= PASSAGE =
_ _ _ _ _

Matheos Viktor Messakh , The Jakarta Post , Jakarta | Thu, 06/11/2009 10:11 AM | Arts & Design
The late art critic Mamannoor once said of Umi Dachlan that she “is like a book that has never been opened; she is a silent and ‘forgotten’ figure”.
The current exhibition of paintings by the late Umi Dachlan at Cemara 6 Gallery in Jakarta confirms Mamannoor’s statement.
To view the works in “Mythomorphic”, an exhibit of 22 abstract paintings, is to ponder the nature of abstract painting as opposed to representational painting – to open the book that is the artist.
The very purity of the abstract works of Umi Dachlan is immediately confronting. Unlike figurative painting, where it is easy to recognize the literal objects in the painting, and often its meaning too, the viewer must approach abstract paintings differently. The viewer must divine meaning and emotion from shapes, colors, lines and patterns. In the case of works by Umi Dachlan, usually there is no title to guide the thoughts and emotions, apart from the overarching exhibition title, “Mythomorphic”.

_ _ _ _ _

According to the article on the Umi Dachlan exhibition, how many abstract paintings are in "Mythomorphic"?

= DATASET SECTION =
_ _ _ _ _

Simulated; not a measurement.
{"subject": "Segregation of Al to the Σ17 (530)[001] symmetric tilt boundary of Mo (bcc)", "series": ["Guests at the Σ17 (530)[001] symmetric tilt boundary of Mo (bcc), in which the guest changes", "Al at the grain boundaries of Mo (bcc), in which the boundary changes", "Al at the Σ17 (530)[001] symmetric tilt boundary of bcc metals, in which the host changes"], "method": "Plane-wave PAW r²SCAN, at a cutoff of 450 eV, with no spin–orbit coupling, zero-point energy or entropy. The periodic cell has 144 sites and one guest for every 0.87 nm² of the boundary, 9.5 Å from its images. Its size is fixed, and its second boundary, whose atoms are held, is 13.2 Å away. The learned potential PET-MAD proposed forms at the boundary from 22 starts. r²SCAN relaxed 6 of those forms, mostly the likeliest to be lowest. The perfect crystal, in a cell of 128 sites, was searched likewise. The starts had the guest both on sites and in holes, and an atom that it replaces goes to the perfect crystal. A guest beside a vacancy wasn't tried, and a large one may lie lower there. Relaxations ran to 0.015 eV/Å, looser than the program's default, on 4 k-points with a Gaussian smearing of 0.25 eV. Each energy is a single point on 25 k-points, at a smearing of 0.15 eV, with a search for lower electronic states, extrapolated to no smearing. In those the program solves a few k-points and interpolates to the rest, which isn't its default, and the search's trials take a coarser mesh. The other cells' meshes are about as dense. The other methods are such single points on r²SCAN's lowest structures, scaled to their own volume of Mo: PBEsol (300 eV, lengths × 0.9932) and RPBE (300 eV, lengths × 1.008). Neighbours are an element's atoms up to 1.25 times as far as its nearest. A segregation energy is a form's energy less that of the guest's lowest form in the perfect crystal, so a negative one means that the boundary binds it. Whether the guest would dissolve or precipitate isn't tested.", "known_errors": "In our tests on 14 cases in metals, twice the area moved the lowest segregation energy by 0.04 eV on average (6% of the mean size, and at most 0.20 eV), and the change in the work of separation by 0.05 eV on average (5% of the mean size, and at most 0.39 eV). Harder searches on other potentials found a form over 0.05 eV lower, in the bulk or at the boundary, in none of 40 random cases, and on the faces in 1 of 40.", "lab_check": "This sort missed its lab check, of segregation energies in metals. Differences between guests' enthalpies in one metal were off by 0.43 eV, or 139% of their measured size. The median of three of our higher-energy boundaries stood for a polycrystal. Ours is the lowest site's energy at 0 K, while a measurement is made hot, and averages over many sites.", "clean_boundary": {"method": "r²SCAN", "crystal": "bcc", "sigma": 17, "disorientation_deg": 28.07, "energy_J_m2": 2.053, "excess_volume_A": 0.22, "work_of_separation_J_m2": 4.55, "roomiest_hole_radius_A": 2.0, "roomiest_hole_radius_in_the_bulk_A": 1.76, "repeat_in_coincidence_cells": 1, "found_by": "A search of 2,924 trials on interatomic potentials, ranked by the learned PET-MAD, varied the grains' slide, the boundary's number of atoms and its repeat, at the crystal's composition. r²SCAN relaxed the lowest candidates, and this is the lowest of those that ended soundly, or the simplest that ties with it."}, "in_the_perfect_crystal": [{"form": "in place of Mo", "r²SCAN": {"site_without_the_guest": {"neighbours": "14 Mo at a mean 2.91 Å", "Voronoi_volume_A3": 15.6}, "guest_to_neighbours_A": {"Mo": [2.76, 2.76, 2.76, 2.76, 2.76, 2.76, 2.76, 2.76, 3.11, 3.11, 3.11, 3.11, 3.11, 3.11]}, "guest_Voronoi_volume_A3": 15.9, "largest_move_of_the_host_A": 0.04, "guest_Bader_charge_e": 1.03}}], "at_the_boundary": [{"form": "in place of Mo, 3.0 Å from the plane", "such_places_per_nm2": 6.91, "r²SCAN": {"site_without_the_guest": {"neighbours": "14 Mo at a mean 2.93 Å", "Voronoi_volume_A3": 16.2}, "guest_to_neighbours_A": {"Mo": [2.7, 2.74, 2.77, 2.81, 2.83, 2.86, 2.88, 2.94, 2.95, 3.02, 3.12, 3.13, 3.22, 3.22]}, "guest_Voronoi_volume_A3": 16.6, "largest_move_of_the_host_A": 0.22, "guest_Bader_charge_e": 0.93, "segregation_energy_eV": -0.16}}, {"form": "in place of Mo, 0.5 Å from the plane", "such_places_per_nm2": 6.91, "r²SCAN": {"site_without_the_guest": {"neighbours": "8 Mo at a mean 2.73 Å", "Voronoi_volume_A3": 15.9}, "guest_to_neighbours_A": {"Mo": [2.5, 2.52, 2.7, 2.71, 2.81, 2.85, 2.86, 2.97, 2.99, 3.09, 3.09]}, "guest_Voronoi_volume_A3": 16.0, "largest_move_of_the_host_A": 0.14, "guest_Bader_charge_e": 1.06, "segregation_energy_eV": -0.16}}, {"form": "in place of Mo, 1.9 Å from the plane", "such_places_per_nm2": 6.91, "r²SCAN": {"site_without_the_guest": {"neighbours": "14 Mo at a mean 2.96 Å", "Voronoi_volume_A3": 16.7}, "guest_to_neighbours_A": {"Mo": [2.69, 2.7, 2.76, 2.83, 2.87, 2.88, 2.88, 2.92, 3.08, 3.12, 3.12, 3.18, 3.26, 3.27]}, "guest_Voronoi_volume_A3": 17.0, "largest_move_of_the_host_A": 0.13, "guest_Bader_charge_e": 0.9, "segregation_energy_eV": -0.09}}, {"form": "in place of Mo, 1.6 Å from the plane (the tightest site)", "such_places_per_nm2": 6.91, "r²SCAN": {"site_without_the_guest": {"neighbours": "8 Mo at a mean 2.71 Å", "Voronoi_volume_A3": 15.4}, "guest_to_neighbours_A": {"Mo": [2.5, 2.57, 2.69, 2.7, 2.7, 2.73, 2.91, 2.94, 2.98]}, "guest_Voronoi_volume_A3": 15.5, "largest_move_of_the_host_A": 0.11, "guest_Bader_charge_e": 1.13, "segregation_energy_eV": -0.02}}, {"form": "in place of Mo, 0.7 Å from the plane (the roomiest site)", "such_places_per_nm2": 6.91, "r²SCAN": {"site_without_the_guest": {"neighbours": "13 Mo at a mean 2.99 Å", "Voronoi_volume_A3": 17.6}, "guest_to_neighbours_A": {"Mo": [2.7, 2.73, 2.78, 2.78, 2.83, 2.87, 2.96, 3.02, 3.06, 3.16, 3.26, 3.28, 3.37]}, "guest_Voronoi_volume_A3": 17.7, "largest_move_of_the_host_A": 0.2, "guest_Bader_charge_e": 0.86, "segregation_energy_eV": 0.05}}, {"form": "in place of Mo, 3.6 Å from the plane", "such_places_per_nm2": 6.91, "r²SCAN": {"site_without_the_guest": {"neighbours": "13 Mo at a mean 2.88 Å", "Voronoi_volume_A3": 15.5}, "guest_to_neighbours_A": {"Mo": [2.63, 2.68, 2.71, 2.72, 2.76, 2.77, 2.78, 2.83, 3.01, 3.02, 3.12, 3.13, 3.19]}, "guest_Voronoi_volume_A3": 15.7, "largest_move_of_the_host_A": 0.11, "guest_Bader_charge_e": 1.07, "segregation_energy_eV": 0.14}}], "lowest_form": {"segregation_energy_eV": {"r²SCAN": -0.16, "PBEsol": -0.11, "RPBE": -0.13}, "agreement": "The methods agree on the sign. In r²SCAN, PBEsol and RPBE the boundary binds the guest. They span 0.05 eV, or 31% of the largest."}, "cohesion": {"method": "The cell is parted at the weakest cut that was found for the clean boundary (others may be as weak) by 13 Å of vacuum, with a dipole correction, and relaxed. The change in the work of separation is the guest's energy on the faces less that in its lowest form at the boundary (Rice and Wang's measure), so a positive one strengthens it and a negative one embrittles it. This is ideal brittle parting, with no plasticity, and it matters only as far as the guest gathers there. r²SCAN relaxed 4 of the potential's forms on the faces.", "lab_check": "This sort passed its lab check, of the sign of a guest's effect on cohesion in metals. Most of those measurements are loose, and the size of the change is unchecked.", "with_the_guest_in_its_lowest_form_on_or_just_under_either_face": {"form": "in place of Mo, in the outermost plane of a face", "r²SCAN": {"site_without_the_guest": {"neighbours": "7 Mo at a mean 2.79 Å"}, "guest_to_neighbours_A": {"Mo": [2.68, 2.68, 2.72, 2.72, 3.02, 3.11, 3.11, 3.14]}, "largest_move_of_the_host_A": 0.08, "guest_Bader_charge_e": 0.54, "change_in_work_function_eV": 0.02, "segregation_energy_eV": -1.21}, "change_in_work_of_separation_eV_per_guest": {"r²SCAN": -1.05, "PBEsol": -1.11, "RPBE": -0.97}, "at_this_coverage": {"r²SCAN": {"J_m2": -0.19, "percent_of_the_clean_work": -4.3}}, "agreement": "The methods agree on the sign. In r²SCAN, PBEsol and RPBE it lowers the work of separation of the boundary. They span 0.14 eV, or 13% of the largest."}, "with_the_guest_left_where_that_cut_finds_it": "That cut misses the guest, which stays 2.5 Å under a face."}, "structure": {"about": "The lowest form at the boundary, relaxed in r²SCAN, in Å, from the guest outwards. The boundary is normal to z.", "cell": [[9.452, 0.0, 0.0], [4.726, 9.186, 0.0], [0.0, 0.0, 26.369]], "atoms": "Al 0.00 0.00 0.00; Mo 1.50 -2.13 -0.73; Mo -1.57 2.22 0.37; Mo 1.60 2.23 0.36; Mo -1.68 -2.13 -0.72; Mo 1.54 0.58 -2.30; Mo -1.30 -0.50 2.50; Mo -1.64 0.58 -2.29; Mo 0.18 1.72 2.38; Mo -0.20 -2.64 1.31; Mo 1.84 -0.45 2.35; Mo 3.12 0.02 -0.10; Mo -3.13 0.01 -0.09; Mo -0.06 2.70 -1.74; Mo -0.07 -1.56 -2.82; Mo 2.94 -2.68 1.34; Mo -2.96 1.77 2.41; Mo -0.09 -4.31 -1.23; Mo -0.18 4.37 1.00; Mo 3.09 -1.58 -2.85; Mo 3.09 2.75 -1.75; Mo 3.36 1.76 2.42; Mo -3.37 -2.68 1.33; Mo 0.96 -2.83 3.46; Mo -3.21 2.74 -1.75; Mo -3.22 -1.58 -2.85; Mo -0.06 1.12 -4.45; Mo 0.62 -0.20 4.90; Mo -2.19 -2.84 3.47; Mo -0.99 1.96 4.54; Mo -4.47 -0.43 2.30; Mo 4.67 0.58 -2.29; Mo 4.74 2.21 0.36; Mo 1.51 -3.74 -3.38; Mo -4.82 -2.10 -0.70; Mo -1.65 -3.75 -3.38; Mo 1.50 -1.03 -5.01; Mo 1.52 3.29 -3.92; Mo -1.63 3.29 -3.92; Mo -1.65 -1.03 -5.01; Mo 2.98 4.36 1.02; Mo 2.15 1.94 4.55; Mo -3.24 -4.30 -1.23; Mo -2.54 -0.20 4.90; Mo 3.09 1.12 -4.44; Mo 1.00 4.15 3.62; Mo -3.21 1.12 -4.44; Mo -2.14 4.17 3.62; Mo -0.80 -2.36 5.52; Mo 3.77 -0.21 4.89; Mo -0.07 -3.19 -5.53; Mo 2.36 -2.35 5.51; Mo 4.17 4.17 3.58; Mo 4.67 3.28 -3.92; Mo -4.80 -3.75 -3.36; Mo -5.33 -2.82 3.47; Mo 1.53 1.65 -6.59; Mo -1.62 1.65 -6.59; Mo -4.80 -1.03 -5.00; Mo 0.69 2.51 6.59; Mo 3.08 -3.20 -5.54; Mo -3.22 -3.20 -5.54; Mo -0.04 3.85 -6.06; Mo -0.88 0.32 7.12; Mo -3.94 -2.36 5.53; Mo -0.13 -0.47 -7.20; Mo 5.31 1.93 4.54; Mo -2.46 2.51 6.58; Mo 2.27 0.31 7.12; Mo 0.77 -4.55 5.98; Mo 6.12 4.36 1.01; Mo -6.39 -4.30 -1.22; Mo 3.02 -0.47 -7.19; Mo 3.10 3.84 -6.06; Mo -2.38 -4.56 5.99; Mo 0.72 -1.83 7.64; Mo -3.28 -0.47 -7.19; Mo 3.84 2.51 6.59; Mo -4.03 0.31 7.12; Mo -2.43 -1.83 7.64; Mo 1.44 -2.67 -7.66; Mo 4.68 1.65 -6.60; Mo -1.71 -2.67 -7.66; Mo 0.08 2.23 -8.63; Mo -0.85 -4.00 8.18; Mo -0.86 3.04 8.73; Mo 0.72 0.87 9.26; Mo -5.53 -4.55 5.99; Mo 2.30 -4.00 8.18; Mo -3.07 2.23 -8.63; Mo -4.87 -2.67 -7.66; Mo 3.23 2.23 -8.63; Mo -1.54 4.37 -8.29; Mo 1.61 4.37 -8.29; Mo 6.26 3.84 -6.06; Mo 2.29 3.03 8.73; Mo -2.44 0.87 9.26; Mo -5.58 -1.83 7.64; Mo 1.20 0.00 -9.59; Mo -1.95 0.00 -9.59; Mo -0.85 -1.29 9.81; Mo -4.00 -4.00 8.18; Mo -0.33 -2.21 -9.72; Mo 3.87 0.87 9.26; Mo 2.30 -1.29 9.81; Mo 2.82 -2.21 -9.72; Mo 4.76 4.37 -8.29; Mo 4.35 0.00 -9.59; Mo -3.48 -2.21 -9.72; Mo -4.00 -1.29 9.82; Mo 5.44 3.04 8.73; Mo 0.72 -3.46 10.34; Mo -1.12 2.38 -10.76; Mo -2.43 -3.46 10.34; Mo 2.04 2.38 -10.76; Mo 0.71 3.57 10.89; Mo -0.86 1.41 11.43; Mo -2.44 3.57 10.89; Mo 2.29 1.41 11.43; Mo 0.41 4.59 -10.89; Mo 0.74 -0.74 11.95; Mo 3.86 3.57 10.89; Mo 0.87 -2.36 -11.84; Mo 5.19 2.38 -10.76; Mo -0.75 -0.22 -12.19; Mo -2.41 -0.74 11.95; Mo -5.58 -3.46 10.34; Mo -2.28 -2.36 -11.84; Mo 3.56 4.59 -10.89; Mo 2.40 -0.22 -12.19; Mo 3.90 -0.74 11.95; Mo 5.44 1.41 11.43; Mo -3.90 -0.22 -12.19; Mo -0.83 -2.94 12.48; Mo 0.65 1.93 -12.82; Mo 2.33 -2.94 12.48; Mo -2.50 1.93 -12.82; Mo -5.43 -2.36 -11.84; Mo -3.98 -2.94 12.48; Mo 3.80 1.93 -12.82; Mo 6.71 4.59 -10.89; Mo -0.91 4.13 13.09; Mo 2.24 4.13 13.09; Mo 5.39 4.13 13.09"}, "run_times": ["relaxations with the learned potential PET-MAD, which propose the guest's sites, 3 runs (128 to 144 atoms): 83 to 170 s each on 16 vCPUs (AMD EPYC).", "r²SCAN relaxation, 13 runs (128 to 144 atoms): 158 to 1,223 s each on 8 vCPUs (AMD EPYC, Intel Xeon).", "r²SCAN single point, with a search for lower electronic states, in the DFT code, 10 runs (128 to 144 atoms): 278 to 2,908 s each on 16 vCPUs (AMD EPYC, Intel Xeon).", "r²SCAN single point, with a search for lower electronic states, in the DFT code, 2 runs (128 to 144 atoms): 37 to 78 s each on one H200.", "PBEsol stresses of the perfect crystal, for its lattice, in the DFT code (1 atoms): 5 s on 16 vCPUs (AMD EPYC).", "PBEsol single point, with a search for lower electronic states, in the DFT code, 3 runs (128 to 144 atoms): 144 to 408 s each on 16 vCPUs (AMD EPYC).", "RPBE stresses of the perfect crystal, for its lattice, in the DFT code (1 atoms): 4 s on 16 vCPUs (AMD EPYC).", "RPBE single point, with a search for lower electronic states, in the DFT code, 3 runs (128 to 144 atoms): 100 to 856 s each on 16 vCPUs (AMD EPYC).", "PBEsol single point, with a search for lower electronic states, in the DFT code, 2 runs (144 atoms): 24 to 26 s each on one H200.", "RPBE single point, with a search for lower electronic states, in the DFT code, 2 runs (144 atoms): 29 to 32 s each on one H200.", "r²SCAN relaxation (144 atoms): 20 s on one H200.", "r²SCAN relaxation, 5 runs (144 to 145 atoms): 306 to 522 s each on 16 vCPUs (AMD EPYC, Intel Xeon).", "r²SCAN single point, with a search for lower electronic states, in the DFT code (144 atoms): 1,269 s on 32 vCPUs (Intel Xeon).", "PBEsol single point, with a search for lower electronic states, in the DFT code, 2 runs (144 atoms): 28 to 42 s each on one H100.", "RPBE single point, with a search for lower electronic states, in the DFT code, 2 runs (144 atoms): 34 to 41 s each on one H100."]}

_ _ _ _ _

= PROBLEM SOLUTION =
22 abstract paintings.